When I very first saw this picture after getting back home from my trip to Croatia (more about that to come in another post), I sent it to my best friend and told her that it almost brought me to tears.
I’m sure she knew exactly what I was getting at, but the rest of you may not know that once upon a time in a beautiful place called college, I struggled with an eating disorder. It wasn’t your typical bingeing and purging, or anorexia. And from the outside looking in you would actually think that I was 100% healthy. In fact, I had people tell me all the time that they needed to “get on the Tasha diet” or that they wished they had as much self control as I had.
Here’s what a typical day looked like for me at that time: Wake up and eat breakfast, go to the gym for a morning Body Works class or 45 minutes of interval sprints on the treadmill, go to school, eat lunch, go to a private tumbling class for an hour, coach a cheer practice for 2 hours, drive back to school for my own cheer practice for 2 1/2 hours, drive home, eat dinner, go to sleep around midnight — wake up and repeat.
Sounds pretty busy, right?

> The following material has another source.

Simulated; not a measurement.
{"material": "amorphous SiO₂/largely crystalline HfO₂ with an oxide layer of 75% Th and 25% B", "family": "dipole layers between amorphous silica and largely crystalline hafnia", "design": {"dopant": "B", "codopant": "Th", "share": 75}, "added_cations_1e14_per_cm2": {"B": 1.81, "Th": 5.44}, "method": "Learned potentials made this structure. NEP89 quenched the two films, and PET-MAD relaxed them, and then, with every mass set to 25 u, melted the middle of the stack at 5000 K, held it at 3200 K for 4.5 ps, cooled it to 1400 K in 9 ps and then to 100 K, and relaxed it. r²SCAN at 500 eV (PAW, Γ point, dipole correction) then relaxed it for up to 12 steps, towards 0.12 eV/Å. Atoms tagged 0 stayed where the potentials put them, and those tagged 2 moved as one body. The undoped stacks' and crystalline oxides' values were calculated beforehand in the DFT code, with the same PAW files. A threshold shift is the vacuum step of a blank, which is the same stack with a layer of HfO₂, less this stack's.", "check_against_measurements": "This method missed its check: for six elements, differences between mean shifts were 0.32 V off, where 0.25 was allowed and predicting no change gives 0.44. That supports a large change's direction, and not its size. The other quantities are unchecked. No measured shift was compared for B. No measured shift was compared for Th.", "limits": "There is no silicon channel, gate metal or fixed charge, and the layer was put at the interface by hand. The potentials have no explicit long-range electrostatics. PET-MAD's energies favour large dipoles more than r²SCAN's do, so it probably exaggerates differences between layers. The slab's free faces can set its gap. The melt's height is fixed by an assumed volume for each oxide, which the added thickness mostly repeats.", "note": "This is one small glass. Its step scatters from glass to glass by 0.6 to 1.2 V, depending on the layer, so only the mean of many is a prediction. A state's shares are as the DFT code divides it among the atoms, and another division would give other shares.", "zero_of_the_shifts": "The blank only adds HfO₂ to HfO₂, which should shift nothing, yet its vacuum step lies 0.26 ± 0.05 V from that of the stack with no layer, for an unknown cause. So the zero of these shifts is unsure by about that much, and those from the blank were mostly more negative than the measured ones.", "threshold_shift_of_all_cells_V": {"mean": -0.376, "standard_error": 0.064, "cells": 128, "mean_from_the_stack_with_no_layer": -0.111}, "r2SCAN": {"vacuum_step_hafnia_less_silica_eV": -1.023, "slab_gap_eV": 4.312, "highest_filled_state_shares": {"O": 0.95, "Si": 0.0, "Hf": 0.05, "Th": 0.0, "B": 0.0}, "lowest_empty_state_shares": {"O": 0.48, "Si": 0.0, "Hf": 0.45, "Th": 0.06, "B": 0.01}, "threshold_shift_V": -0.253, "largest_force_left_eV_per_angstrom": 0.069, "dopants": {"B": {"effective_coordination_number": 2.98, "oxygen_bond_angstrom": 1.377, "share_of_its_oxygens_on_Si": 0.33, "share_of_its_oxygens_on_Hf": 0.5}, "Th": {"effective_coordination_number": 5.59, "oxygen_bond_angstrom": 2.356, "share_of_its_oxygens_on_Si": 0.29, "share_of_its_oxygens_on_Hf": 0.74}}, "Si_O_Si_bridges": 42, "oxygens_on_one_Si": 12, "O_O_bonds": 0}, "structure_from_the_learned_potentials": {"cell_angstrom": [10.5, 10.5, 30.0], "elements": "O O O O O O Si O Si Si Si O O O O O Si Si Si O O O O O O Si Si Si O O O Si O O O O Si O O O O Si O O O O Si Si O O Si Si O O Si O O O O O Si Si Si Si O O O Si O O O Si O O Hf O O Hf Hf Hf O O O Hf O O O O Hf O O O Hf O O Hf O O O O Hf O Hf O O Hf O O O O O O Hf Hf Hf O Hf Hf O O O Hf Hf O Hf O O O Hf O Hf O O O O O O O O Hf Hf O O Hf O O Th B O O O Th Th O O Th O Th O O O O O O Th O B", "tags": "01000110010010111010110110011101111010000110111101110000110000011010101022221112112112212212212122211122122221112211111112221112121121212122221111111111111111111111111", "positions_angstrom": [[2.609, 7.785, 8.478], [2.789, 1.254, 16.611], [5.663, 5.964, 8.695], [4.306, 8.141, 6.53], [8.296, 1.01, 6.367], [9.888, 9.864, 13.451], [10.454, 5.031, 11.999], [8.242, 5.737, 7.69], [5.286, 4.387, 8.629], [9.834, 0.328, 14.756], [10.488, 8.053, 6.644], [6.395, 3.799, 7.62], [3.904, 2.163, 14.259], [2.153, 3.563, 5.91], [5.192, 3.733, 10.094], [1.14, 9.816, 9.726], [4.044, 6.225, 14.253], [8.825, 5.439, 6.204], [1.313, 8.237, 9.338], [3.838, 4.085, 7.967], [4.053, 1.441, 9.598], [3.485, 6.53, 12.715], [0.274, 1.742, 6.2], [5.213, 10.305, 15.798], [6.099, 0.249, 10.702], [6.728, 1.001, 6.697], [0.624, 3.317, 6.444], [6.024, 0.296, 12.313], [7.699, 6.828, 9.995], [8.417, 5.016, 18.913], [6.477, 1.127, 8.325], [5.358, 0.508, 9.317], [2.848, 8.874, 16.138], [9.008, 8.249, 11.649], [3.761, 2.634, 12.011], [6.797, 8.0, 7.714], [0.988, 3.473, 9.582], [1.538, 8.068, 6.126], [9.853, 0.628, 8.394], [2.889, 5.972, 6.455], [6.051, 10.086, 6.273], [2.053, 7.247, 12.343], [0.623, 1.982, 10.104], [4.785, 4.361, 5.55], [0.122, 3.712, 12.91], [2.531, 3.61, 10.006], [3.869, 2.834, 10.418], [0.027, 0.507, 9.829], [9.567, 6.902, 5.906], [0.273, 4.642, 10.461], [8.912, 9.767, 12.179], [8.08, 6.925, 11.55], [9.976, 4.324, 5.874], [4.895, 9.647, 8.595], [7.15, 6.618, 8.507], [6.222, 2.207, 5.713], [4.706, 10.035, 12.835], [1.648, 7.553, 10.797], [7.487, 4.775, 5.441], [0.604, 3.731, 7.999], [3.409, 4.463, 6.433], [5.507, 8.925, 7.276], [6.265, 3.812, 5.999], [10.037, 3.315, 14.368], [6.921, 6.964, 12.645], [0.049, 7.833, 8.296], [1.925, 8.418, 13.467], [2.859, 7.511, 6.895], [0.875, 6.159, 12.78], [9.984, 9.557, 6.295], [7.453, 10.184, 12.743], [9.77, 0.587, 6.788], [8.775, 3.55, 22.545], [1.782, 8.801, 22.552], [7.026, 10.215, 23.03], [3.526, 1.155, 24.559], [10.389, 3.688, 18.663], [2.164, 8.586, 20.442], [10.409, 5.846, 19.048], [5.277, 2.302, 24.133], [8.308, 9.975, 18.567], [10.433, 4.77, 20.885], [3.531, 8.846, 24.51], [1.59, 10.318, 17.331], [9.244, 7.533, 18.94], [1.779, 6.079, 22.742], [7.028, 6.406, 24.554], [10.484, 9.914, 20.656], [7.027, 4.964, 23.029], [1.778, 3.551, 22.548], [9.471, 1.81, 14.237], [5.28, 3.548, 22.546], [3.527, 10.214, 23.034], [7.097, 4.575, 21.024], [8.777, 8.799, 22.548], [6.734, 6.194, 18.409], [0.029, 6.405, 24.556], [5.276, 0.827, 22.745], [7.028, 1.156, 24.555], [8.857, 4.378, 14.796], [3.543, 5.884, 19.235], [3.883, 7.516, 20.484], [8.776, 2.302, 24.13], [3.529, 3.597, 24.504], [6.95, 10.07, 20.934], [1.78, 7.55, 24.134], [1.778, 0.829, 22.744], [0.027, 1.157, 24.557], [3.529, 6.404, 24.555], [4.912, 7.481, 14.908], [0.058, 5.849, 17.05], [8.266, 2.4, 17.08], [0.028, 10.216, 23.033], [3.528, 4.964, 23.028], [8.774, 8.705, 16.99], [0.287, 8.725, 17.031], [5.4, 3.388, 20.446], [4.868, 8.584, 16.761], [5.376, 4.848, 19.065], [2.578, 4.367, 18.27], [7.009, 2.356, 19.687], [5.278, 7.551, 24.13], [1.778, 2.302, 24.132], [0.027, 8.847, 24.508], [5.266, 9.058, 20.35], [3.541, 10.017, 20.969], [5.123, 2.787, 17.042], [8.778, 0.826, 22.742], [8.461, 8.914, 20.241], [5.276, 8.799, 22.545], [9.195, 4.095, 16.927], [1.612, 6.759, 19.61], [5.278, 6.076, 22.74], [2.502, 9.253, 18.682], [7.025, 8.848, 24.505], [4.694, 6.874, 17.901], [7.028, 3.599, 24.506], [8.709, 10.332, 15.837], [0.025, 3.598, 24.503], [0.027, 4.966, 23.03], [8.778, 7.551, 24.133], [8.778, 6.078, 22.742], [10.08, 1.813, 20.648], [8.711, 3.491, 20.346], [7.382, 5.216, 16.729], [3.842, 2.22, 19.984], [3.274, 3.406, 16.171], [4.563, 2.285, 13.056], [8.954, 5.619, 12.014], [0.504, 3.434, 15.671], [5.852, 1.839, 12.867], [7.157, 6.19, 14.719], [3.281, 10.366, 14.459], [2.749, 5.842, 15.21], [3.511, 4.698, 20.887], [6.547, 1.212, 17.534], [5.346, 9.724, 18.452], [1.83, 3.02, 20.093], [0.833, 0.894, 18.927], [9.435, 0.213, 10.976], [0.849, 0.185, 15.325], [6.902, 7.796, 16.902], [5.087, 4.994, 14.406], [6.817, 7.653, 19.929], [0.9, 7.261, 15.408], [9.121, 7.476, 15.288], [0.058, 0.699, 20.036]]}, "structure_after_r2SCAN": {"cell_angstrom": [10.5, 10.5, 30.0], "elements": "O O O O O O Si O Si Si Si O O O O O Si Si Si O O O O O O Si Si Si O O O Si O O O O Si O O O O Si O O O O Si Si O O Si Si O O Si O O O O O Si Si Si Si O O O Si O O O Si O O Hf O O Hf Hf Hf O O O Hf O O O O Hf O O O Hf O O Hf O O O O Hf O Hf O O Hf O O O O O O Hf Hf Hf O Hf Hf O O O Hf Hf O Hf O O O Hf O Hf O O O O O O O O Hf Hf O O Hf O O Th B O O O Th Th O O Th O Th O O O O O O Th O B", "tags": "01000110010010111010110110011101111010000110111101110000110000011010101022221112112112212212212122211122122221112211111112221112121121212122221111111111111111111111111", "positions_angstrom": [[2.609, 7.785, 8.478], [2.639, 0.964, 16.583], [5.663, 5.964, 8.695], [4.306, 8.141, 6.53], [8.296, 1.01, 6.367], [9.808, 9.653, 13.437], [10.289, 4.856, 11.974], [8.242, 5.737, 7.69], [5.286, 4.387, 8.629], [9.656, 0.098, 14.746], [10.488, 8.053, 6.644], [6.395, 3.799, 7.62], [3.69, 1.884, 14.177], [2.153, 3.563, 5.91], [5.181, 3.736, 10.093], [1.134, 9.762, 9.755], [3.845, 5.928, 14.184], [8.825, 5.439, 6.204], [1.3, 8.191, 9.342], [3.838, 4.085, 7.967], [4.044, 1.453, 9.572], [3.311, 6.257, 12.644], [0.274, 1.742, 6.2], [5.043, 9.979, 15.729], [6.079, 0.255, 10.698], [6.728, 1.001, 6.697], [0.624, 3.317, 6.444], [5.955, 0.174, 12.306], [7.69, 6.768, 9.988], [8.147, 4.676, 18.829], [6.477, 1.127, 8.325], [5.348, 0.513, 9.312], [2.647, 8.604, 16.061], [8.952, 8.106, 11.648], [3.76, 2.63, 11.996], [6.797, 8.0, 7.714], [0.961, 3.412, 9.578], [1.538, 8.068, 6.126], [9.853, 0.628, 8.394], [2.889, 5.972, 6.455], [6.051, 10.086, 6.273], [1.917, 7.042, 12.295], [0.631, 1.914, 10.113], [4.785, 4.361, 5.55], [-0.06, 3.515, 12.853], [2.5, 3.601, 10.004], [3.854, 2.839, 10.41], [0.01, 0.447, 9.836], [9.567, 6.902, 5.906], [0.164, 4.534, 10.442], [8.853, 9.629, 12.149], [7.983, 6.814, 11.558], [9.976, 4.324, 5.874], [4.895, 9.647, 8.595], [7.15, 6.618, 8.507], [6.222, 2.207, 5.713], [4.63, 9.874, 12.744], [1.552, 7.406, 10.756], [7.487, 4.775, 5.441], [0.604, 3.731, 7.999], [3.409, 4.463, 6.433], [5.507, 8.925, 7.276], [6.265, 3.812, 5.999], [9.85, 3.066, 14.297], [6.782, 6.854, 12.6], [0.049, 7.833, 8.296], [1.81, 8.205, 13.416], [2.859, 7.511, 6.895], [0.711, 5.987, 12.74], [9.984, 9.557, 6.295], [7.392, 10.052, 12.705], [9.77, 0.587, 6.788], [8.463, 3.179, 22.454], [1.47, 8.43, 22.461], [6.714, 9.843, 22.94], [3.214, 0.784, 24.468], [10.155, 3.39, 18.571], [1.861, 8.239, 20.349], [10.128, 5.529, 18.98], [4.965, 1.931, 24.042], [8.029, 9.66, 18.479], [10.118, 4.425, 20.805], [3.219, 8.475, 24.42], [1.428, 10.025, 17.264], [8.967, 7.214, 18.862], [1.467, 5.708, 22.652], [6.716, 6.034, 24.464], [10.196, 9.568, 20.568], [6.715, 4.593, 22.938], [1.466, 3.18, 22.457], [9.28, 1.561, 14.163], [4.968, 3.177, 22.456], [3.215, 9.843, 22.943], [6.801, 4.217, 20.935], [8.465, 8.428, 22.458], [6.481, 5.868, 18.317], [-0.283, 6.034, 24.466], [4.964, 0.456, 22.654], [6.716, 0.785, 24.464], [8.646, 4.098, 14.714], [3.289, 5.562, 19.16], [3.595, 7.17, 20.406], [8.464, 1.931, 24.039], [3.217, 3.226, 24.414], [6.64, 9.721, 20.851], [1.468, 7.179, 24.044], [1.466, 0.458, 22.653], [-0.285, 0.786, 24.466], [3.217, 6.032, 24.464], [4.701, 7.178, 14.836], [-0.184, 5.57, 16.989], [8.084, 2.084, 17.034], [-0.284, 9.844, 22.942], [3.216, 4.593, 22.938], [8.558, 8.409, 16.907], [0.063, 8.457, 16.942], [5.103, 3.048, 20.349], [4.655, 8.26, 16.704], [5.111, 4.545, 19.001], [2.338, 4.042, 18.188], [6.709, 2.017, 19.588], [4.966, 7.18, 24.04], [1.466, 1.93, 24.042], [-0.285, 8.476, 24.417], [4.961, 8.716, 20.261], [3.234, 9.662, 20.882], [4.967, 2.511, 16.94], [8.465, 0.455, 22.652], [8.155, 8.59, 20.148], [4.964, 8.428, 22.455], [8.953, 3.784, 16.853], [1.333, 6.402, 19.551], [4.966, 5.705, 22.649], [2.266, 8.86, 18.594], [6.713, 8.476, 24.414], [4.427, 6.542, 17.795], [6.716, 3.227, 24.416], [8.498, 10.048, 15.762], [-0.287, 3.227, 24.413], [-0.285, 4.595, 22.939], [8.466, 7.18, 24.043], [8.466, 5.707, 22.652], [9.752, 1.458, 20.518], [8.406, 3.139, 20.255], [7.154, 4.924, 16.633], [3.561, 1.885, 19.854], [3.084, 3.111, 16.132], [4.45, 2.126, 13.056], [8.796, 5.459, 12.011], [0.317, 3.182, 15.59], [5.751, 1.682, 12.938], [6.964, 5.901, 14.626], [3.165, 10.076, 14.381], [2.544, 5.554, 15.131], [3.224, 4.339, 20.795], [6.319, 0.878, 17.442], [5.086, 9.406, 18.374], [1.544, 2.696, 19.988], [0.634, 0.546, 18.89], [9.418, 0.096, 10.973], [0.65, 0.004, 15.348], [6.673, 7.491, 16.829], [4.89, 4.698, 14.301], [6.523, 7.322, 19.831], [0.675, 6.956, 15.346], [8.903, 7.182, 15.209], [-0.22, 0.347, 19.946]]}, "run_times": ["melt and quench of 2 cells with the learned potential PET-MAD, 64 runs (167 atoms): 2,367 to 5,486 s each on 4 vCPUs (AMD EPYC, Intel Xeon).", "r²SCAN relaxation, 128 runs (167 atoms): 151 to 1,305 s each on 16 vCPUs (AMD EPYC, Intel Xeon).", "HSE06 single point, 4 runs (167 atoms): 779 to 1,494 s each on 16 vCPUs (AMD EPYC, Intel Xeon)."]}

Here’s what I was eating to fuel that day:
Breakfast: 1 cup of Fiber One Cereal with milk
Snack: 1 apple
Lunch: 1 bagel thin, 4 slices of deli turkey, 2 pieces of romaine lettuce, ½ slice provolone cheese, mustard. Ziploc bag of veggie straws.
Snack: Yoplait Light (strawberry)
Dinner: 1 chicken breast, steamed veggies (no oil, no butter — just water). Pepper.
Dessert: Air.
So yeah, I was eating healthy and working out. Basically doing all the “right” things. But I was nowhere near healthy. I won’t go into all of the details here because it’s just way too much (let me know if you’d like to read a post about how I recognized that it was a prob and got myself out of it), but I struggled with this for about 4 years before finally getting my shit together and realizing that my version of “healthy” wasn’t actually healthy at all.
Which brings me back to this picture. Three years after going through Hell and a lot of fighting with myself to get back to a normal healthy routine, I looked at this picture and almost burst into tears. Because I spent years of my life LOATHING my body. Wishing that I could have a thigh gap. Literally imagining what I would look like if I didn’t have muscle or fat. (I did that thing I think many girls have done where you stand in the mirror and squeeze the backs of your arms or your legs or your stomach to catch a glimpse of what you could look like “if only.”) I cursed the day my mom put me in gymnastics where I built the same muscles I have today.
And now, muscle and fat is in. And here I am, able to jump off a cliff in Croatia and flip into the water because I have it. (Also, being able to flip drunkenly has won me multiple contests so — thanks gymnastics.)
I wish I had known that growing up. Because the funny thing is, like clothing and social media trends, body image is also subject to fads. Stressed because kids are making fun of your big lips? Just wait it out — in 2016 a celeb family is going to make them so popular that women will actually PAY to have lips like yours. Wishing you were stick thin like all the models instead of muscular? Guess what — in ten years EVERYONE is a model on Instagram and people will buy guides teaching them how to build muscle like yours. Got a unibrow? Just a teeny bit of tweezing in-between will give you brows like Cara Delevigne while the rest of us pencil them in.
What you see as a flaw today might be the hottest trend tomorrow, and embracing it now will only put you ahead of the curve(s — no pun intended) when everyone else figures it out.
I will proudly say that these days I love my body. I’m not the skinniest I’ve ever been, or the most toned. And I’ll still never have curves more dangerous than Laurel Canyon Road on the first rainy day in LA — but I am healthy, and able, and a little jiggling really helps get the point across during my karaoke performances of Nicki Minaj’s Anaconda so that’s a plus.
Most importantly I am happy with where I’m at whether I miss a week of workouts or not, whether I eat two cupcakes on someone else’s birthday or not (jk, there’s never a “not” — I do that every time), and whether I drink 100 ounces of water or margaritas on a weekend.
Loving myself took me way too long. So I hope that if you’re reading this and you’re still working on recognizing your own beauty, that this helps you along the way.